My First year was great
Everyone was a great support the first year. I had no trouble at all, help was always just an eye flutter or two away. My girls was close and the support community we had at their school meant we all filled our days (and nights) will event after event and visitors were a plenty. In that first year single life was treating us well and I loved divorced life. I had a handful of boyfriends and I thought it was only going to get better.
In my Second year it became harder
The next year started off with my elder daughter starting at her new school. First year of middle school meant a whole new community of people and a whole new group of friends (both for her and for me). I never gelled with any of the moms at middle school that year. My boyfriend and I grew apart and menopause took a tight hold of me. What a shock that was. All the preparation in the world girls doesn’t help.
My Third year was a turnaround
Year three saw me join a gym for the first time since my 20s. By that stage I felt I had conquered the menopause and was ready to take the new me for a few laps around the school yard (if you can read between the lines). The male gym folk didn’t take too kindly to my chirpiness so I moved around several gyms and couldn’t muster up much more than a dirty weekend away. I was pi$$ed and all the exercise was doing nothing to help my bulging waistline either.
The bulk of the divorce settlement money was long gone and I also found myself looking for a job at the age of 40. What a disgrace. Admin work was foreign to me now computers had taken holder, customer service and waitressing is for the 20 something year old girls, then I found freelancing and haven’t looked back.
Henry and Ronald were both remarried by now and had new children of their own. It was devastating for me to see how irrelevant my girls and I had become to them almost overnight. Don’t go there…
Years Four, Five and onward are an empty hell
A few years on and my girls started dating. I had settled down content with my cat Felix (he is a Persian and very sociable, he also can take several commands) but life in the suburbs raising two teenage girls and working five days a week just wasn’t where I wanted to be at that stage of life.
To my surprise I joined a woman’s support group and what a shock that was. These women were all unhappily married and appeared to aspire for the life I led (divorced, employed, alone and with mortgage). It didn’t matter how many times or how many ways I explained my situation to them they had this romantic notion that middle-aged divorce brought with it all the perks of “Sex in the City.”
Girls, that is all horse dung.
My Top Ten Regrets Ater My Midlife Crisis Divorce
Needless to say I spent many nights crying in the laundry (sometimes with a wine glass in each hand) contemplating the past, regretting the few decisions I did make and embellishing the attention I did get.
- Not marrying a richer man in the first place (ha-ha )

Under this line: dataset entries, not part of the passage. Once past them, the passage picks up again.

## AgMg2GaSe4 (I-42m, no. 121)
vdW-DF-cx results
remark: doubtful: it includes the strain energy of another functional's geometry
formation energy: -0.83 eV/atom

## LuAl (Pm-3m)
HSE06 results
mean atomic volume: 22.0 Å^3/atom

## ordered Ba0.2Sr0.8 (R-3m, no. 166)
r2SCAN results
formation energy: 0.01 eV/atom

## Y2RuMg (P4/mmm, no. 123)
PBEsol results
Debye temperature from elastic constants: 256.6 K

## HfZr2Se6 (P-31m, no. 162)
r2SCAN+D3(BJ) results
mean atomic volume: 25.4 Å^3/atom

## W3Zn2CdIn6 (Fmmm, no. 69)
vdW-DF3-opt2 results
formation energy: 0.46 eV/atom

## WMnNiAl (F-43m), +3% shear strain between [001] and [110]
r2SCAN results
remark: without LO-TO splitting
highest phonon wavenumber at q = 0 (without LO–TO splitting): 352 cm⁻¹

## SnGe2 (P-3m1), -0.5% biaxial strain in the (0001) plane
BEEF-vdW results
density of states within about 0.2 eV of the Fermi energy: 0.072 states/eV per atom
E_strain: 0.581 meV per atom
mean biaxial stress (tension positive): -0.540 GPa

## delta′-NbN
LDA results
density of states within about 0.2 eV of the Fermi energy: 0.200 states/eV per atom
average v_F: 4.908 10⁵ m/s

## stannite-type Cu2ZnSnSe4, (110) biaxial strain, ε = +2%
r2SCAN results
a-axis lattice constant: 5.705 Å
lattice parameter c: 11.65 Å
density: 5.497 g/cm³
average nearest-neighbor distance: 2.457 Å
shortest Zn–neighbor distance in the first coordination shell: 2.482 Å
longest Zn–neighbour distance in the first coordination sphere: 2.506 Å
expt.: unstrained Cu2ZnSnSe4 (stannite, I-42m): a = 5.688, c = 11.341 Å (300 K), density = 5.67 g/cm³ (298 K)

## ScHfPtZn (P4mm, no. 99)
LDA (VWN) results
calculated bandgap energy: 0.00 eV

## HfZr3Se6Te2 (P3m1, no. 156), (0001) biaxial strain, ε = -0.75%
HSEsol results
density of states within about 0.4 eV of the Fermi energy: 0.144 states/eV per atom

## NaKTl2Br4 (Cmmm, no. 65)
MS1 results
energy of mixing ΔE_mix (reference states: NaTl3Br4 and NaK3Br4, both in space group Cmmm): -0.210 meV per atom

## H4SnNCl3 (R3, no. 146)
GAM results
formation energy: -0.80 eV/atom

## AuSeCl (P-1)
PET-OMAD-S+D3(BJ) (machine-learned potential) results
mean atomic volume: 24.0 Å^3/atom

## SnSi2 (I-4m2, no. 119)
PBEsol on HSE06 bands+SOC results
remark: doubtful
electron mobility (directional average, 300 K): 546.0 cm2/V·s
basal-plane electron mobility at 300 K: 790.5 cm2/V·s
electron mobility parallel to c at 300 K: 57.09 cm2/V·s
average in-plane electron mobility at 300 K (strain plane): 790.5 cm2/V·s
electron mobility μ_⊥ (perpendicular to the strained plane, T = 300 K): 57.09 cm2/V·s
out-of-plane (c-axis) hole mobility at 300 K: 3456 cm2/V·s

## KNbO2 (R3m, no. 160)
LDA (VWN) results
electron effective mass: 1.03 m0

## Al5P2AsBi2 (I-4m2)
HISS results
wavenumber of the lowest-lying optical phonon at the Brillouin zone centre (negative if imaginary): 42.58 cm⁻¹

## Sc3RhGa2 (P4/mmm, no. 123)
r2SCAN results
remark: doubtful: the k-mesh, or the interpolation on it, may be too coarse
electron-phonon resistivity at 300 K: 28.8 uOhm cm

## Cs2MgCdAs2 (P-4m2)
PET-OMAD-S (machine-learned potential) results
wavenumber of the lowest-lying optical phonon at the Brillouin zone centre (negative if imaginary): 56.87 cm⁻¹

## CaNiZnSi2 (I-4m2, no. 119)
HSE06 results
wavenumber of the lowest-lying optical phonon at the Brillouin zone centre (negative if imaginary): 115.3 cm⁻¹

## CuO (P42/mmc, no. 131)
LDA results
density of states within about 0.4 eV of the Fermi energy: 0.564 states/eV per atom

## MnNi2Al3 (P4/mmm, no. 123)
r2SCAN results
magnetic moment per atom: 0.49 μB/atom

## ferroelectric LiNbO3, (0001) biaxial strain, ε = -1%
r2SCAN+rVV10 results
calculated bandgap energy: 4.00 eV
expt.: unstrained LiNbO3 (R3c): band gap = 4.19 eV (ultraviolet reflectivity)

## KAuP2 (Cm, no. 8)
PBEsol results
mean atomic volume: 25.7 Å^3/atom

## Li2H6SO3 (Amm2, no. 38)
SevenNet-0+D3(BJ) (machine-learned potential) results
formation energy: -1.18 eV/atom

## alpha-GeTe (R3m), +5.4% shear strain between [11-20] and [1-100]
LDA results
E_strain: 10.34 meV per atom
shearing stress (τ): 2.265 GPa

## K2PdF3Cl (Amm2)
PBEsol results
remark: without LO-TO splitting
highest phonon wavenumber at q = 0 (without LO–TO splitting): 517 cm⁻¹

## In2PSb (I-42d)
PET-OMat-S (machine-learned potential) results
polycrystalline shear modulus in the Voigt-Reuss-Hill approximation: 24.53 GPa
isotropic Young's modulus in the Voigt–Reuss–Hill (VRH) scheme: 62.48 GPa
C11: 68.31 GPa
C12: 34.98 GPa
C13: 35.49 GPa
C33: 65.38 GPa

## Al2Te3 (Imm2, no. 44)
HSE06 results
calculated direct band gap: 1.804 eV
expt.: Al2Te3 (hexagonal, P63mc): band gap = 2.3 eV

## Hg3BiClI2 (Pm, no. 6)
PET-MAD-S 1.6 (machine-learned potential) results
mean atomic volume: 37.8 Å^3/atom

## Rb2AuBr (R3m)
HSE06 results
formation energy: -1.04 eV/atom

- Not having a backup man on the hook
- Not having any skills to fall back on when I did need to get a job
- Watching both my ex-husbands start new family from the sideline whilst the best companion I could find was Felix (my cat, my beautiful brave friend cat)
- Not learning beforehand about the crazy things that menopause does to your brain
- Not learning beforehand about the crazy things that menopause does to your body
- Getting pregnant to the wrong man, then having to scramble for a cover story
- Not marrying a better prospect the second time around (sorry Henry)

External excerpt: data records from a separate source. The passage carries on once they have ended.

DFT results

DFT-r2SCAN gives tetragonal Pt₆ZnSb (P4/mmm, No. 123) (ε_biax = +2.4% in the (001) plane, all other strains zero) a mean distance to the nearest neighbour of 2.809 Å, a shortest distance from Zn to its first shell of neighbours of 2.788 Å and a longest distance from Zn to its first shell of neighbours of 2.873 Å. r2SCAN+D3(BJ) gives trigonal Mg₂ScAs₂ (P3̄m1, No. 164) (ε_biax = -3% in the (101̄0) plane, all other strains zero) a mean distance to the nearest neighbour of 2.580 Å, a shortest distance from Mg to its first shell of neighbours of 2.524 Å and a longest distance from Mg to its first shell of neighbours of 2.650 Å.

* Hf3Si3N8 (#146), selenium substituting for nitrogen (next to 3 Si), site fraction 1/16: PBE a-axis length 9.911 Å, c lattice constant 6.419 Å, average distance from the impurity site to the 3 nearest atoms 2.434 Å, relative variation of the volume per atom 9.772 %
* Ti8C5 (R-3m), N substituting for C (site 2 of 3), 1 in 20: PBEsol substitution energy E_sub -2.32 eV
* InSb, (110) face, thickness t = 11.6 Å: r2SCAN VBM depth below vacuum 4.74 eV; vs observed: ionisation energy 4.77 eV (single crystal, (110) face, 300 K, p-type, 5e14 cm-3, photoelectric emission)
* ScAuGe (#186), (11-20) face, thickness t = 4.4 Å: WC (remark: doubtful: it includes the strain energy of another functional's geometry) surface energy σ 1.46 J/m^2
* Al, (0001) surface slab, thickness of about 12 Å, with substitution of the outermost Al by Co: r2SCAN computed VBM–CBM gap 0.00 eV
* TaW3Se4Te4 (P3m1), Sb substituting for Te (site 2 of 4), 1 in 12: r2SCAN+rVV10 a-axis length 3.457 Å, c lattice constant 27.13 Å, average distance from the impurity site to the 3 nearest atoms 2.755 Å, relative variation of the volume per atom -0.394 %
* SnSi2CGe2 (#44), (100) face, thickness t = 7.7 Å: PBEsol (remark: doubtful) electronic DOS in a window of about ±0.2 eV centered on the Fermi energy 0.232 states/eV per atom
* In2Ga3P5 (#8): PBE a-axis length 13.30 Å, b lattice parameter 4.012 Å, c lattice constant 9.855 Å, ρ_calc 4.299 g/cm^3, ⟨d_NN⟩ 2.422 Å, β (conventional cell) 119.3 degrees
* CdZnS2 (#156), tellurium substituting for sulfur (next to 1 Cd and 3 Zn), site fraction 1/18: GLLB-SC computed largest energy gap near the Fermi level 2.573 eV, computed ε(lowest unoccupied) − ε(highest occupied) 2.573 eV
* MnPdTe2 (#164), (11-20) face, thickness t = 6.2 Å: PBEsol surface energy σ 0.62 J/m^2
* RuCuAl4 (#123), (101) face, thickness t = 6.7 Å: PBEsol surface energy σ 1.39 J/m^2
* Ti3NbCN3 (#160), (11-20) face, thickness t = 4.5 Å: MACE-MPA-0 (machine-learned potential) surface energy σ 2.77 J/m^2
* CaYScTe2Se2 (#10): RPBE V/N 31.2 A^3/atom
* L11 PtAg: PBE electronic DOS in a window of about ±0.2 eV centered on the Fermi energy 0.414 states/eV per atom, average v_F 8.232 10⁵ m/s
* Janus PtSSe (#156), chlorine substituting for sulfur, site fraction 1/9: optB88-vdW (remark: doubtful: it includes the strain energy of another functional's geometry) substitution energy E_sub 0.29 eV
* TaTe2 (#186), nanosheet, 2L: PBE+D3(BJ) cleaving energy 0.70 J/m^2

Calculated properties

- amorphous Ga-Zn oxide (Ga:Zn = 1:1), O atom (neighbours Ga at 1.85 Å (which has 4 O), Ga at 1.86 Å (5 O), Ga at 1.96 Å (4 O); 2.92 Å from the defect) at an O vacancy (charge +1; the missing O was bonded to 2 Ga and 1 Zn; nearest metals Ga at 1.8 Å, Ga at 1.9 Å, Zn at 2.6 Å, Ga at 3.5 Å and Ga at 3.8 Å): HSE06 on r2SCAN geometries (remark: a learned potential made the glass; this form is never the stable one in HSE06) atomic s spin population ρ_s in the PAW sphere 0.004 electrons, on-site p spin magnetisation within the PAW radius 0.048 electrons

First-principles data

orpiment (arsenic trisulfide) (P2$_1$/c) | PBE+D3 | lattice constant a 4.050 Å | lattice constant b 9.390 Å | lattice constant c 12.218 Å | cell angle β 108.90 degrees [experimental value: a = 4.22, b = 9.57, c = 11.46 Å (monoclinic layered orpiment, powder XRD, on the paper's own axes)]
uraninite (uranium dioxide) | optB86b-vdW | bulk modulus 212 GPa [experimental value: bulk modulus = 212.7 GPa (fluorite, single crystal, from stiffness constants)]
paraelectric SbSI (Pnma) | HSE06 | lattice constant a 9.001 Å | lattice constant b 4.087 Å | lattice constant c 10.752 Å [experimental value: a = 8.52, b = 4.1, c = 10.13 Å (diffraction, on the paper's own axes)]
rock-salt sodium bromide (Fm-3m), lattice parameters and atomic positions from r2SCAN+rVV10 | G0W0 from HSE06 | theoretical band gap 7.5 eV [experimental value: band gap = 7.5 eV (rock-salt, approximate)]
rutile-type ruthenium dioxide | HSEsol | formation energy -1.1 eV per atom [experimental value: formation enthalpy = -304.6 kJ/mol (298 K)]
K3B6O10Br (R3m) | vdW-DF-cx | lattice constant a 10.155 Å | lattice constant c 8.824 Å [experimental value: a = 10.115, c = 8.859 Å (single crystal)]
calcite-type cadmium carbonate | LAK | lattice constant a 4.981 Å | lattice constant c 16.447 Å [experimental value: a = 4.92, c = 16.298 Å (calcite type (otavite), 299 K, X-ray diffraction)]
antifluorite Na2S (Fm-3m) | HSE06+D3 | volume 21 Å³ per atom [experimental value: volume = 23.39 Å³/atom (diffraction)]
iron oxychloride (FeOCl) (Pmmn) | revPBE+D3 (remark: D3 may have made this false; in its own antiferromagnetic order) | net magnetic moment 0.0 μB per atom
tellurium tetrachloride (TeCl$_4$) (C2/c) | PET-OMat (a learned potential that was trained on PBE), at its own relaxed structure and not DFT's | formation energy -0.6 eV per atom [experimental value: formation enthalpy = -326.4 kJ/mol (298 K)]
L12 FeNi$_3$ (Pm-3m) | LDA | lattice constant a 3.447 Å [experimental value: a = 3.552 Å (ordered Cu3Au type)]
Ga$_4$SnSe$_7$ (Pc) | OFR2 | lattice constant a 7.570 Å | lattice constant b 6.664 Å | lattice constant c 13.013 Å | cell angle β 106.87 degrees [experimental value: a = 7.577, b = 6.666, c = 13.023 Å (293 K, X-ray diffraction, on the paper's own axes)]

- Sticking it out, either of the two marriages would have been a lot better than having to work for a living as a single mom
- Believing all the hype about women’s empowerment – working for a boss at minimum wage and giving it all over to pay minuscule bills is not a very empowering way to spend your 40s girls.
Don’t make the same mistakes, listen to the people who have come before you, take their advice and above all else girls (and guys I guess) don’t let anyone else sell you short.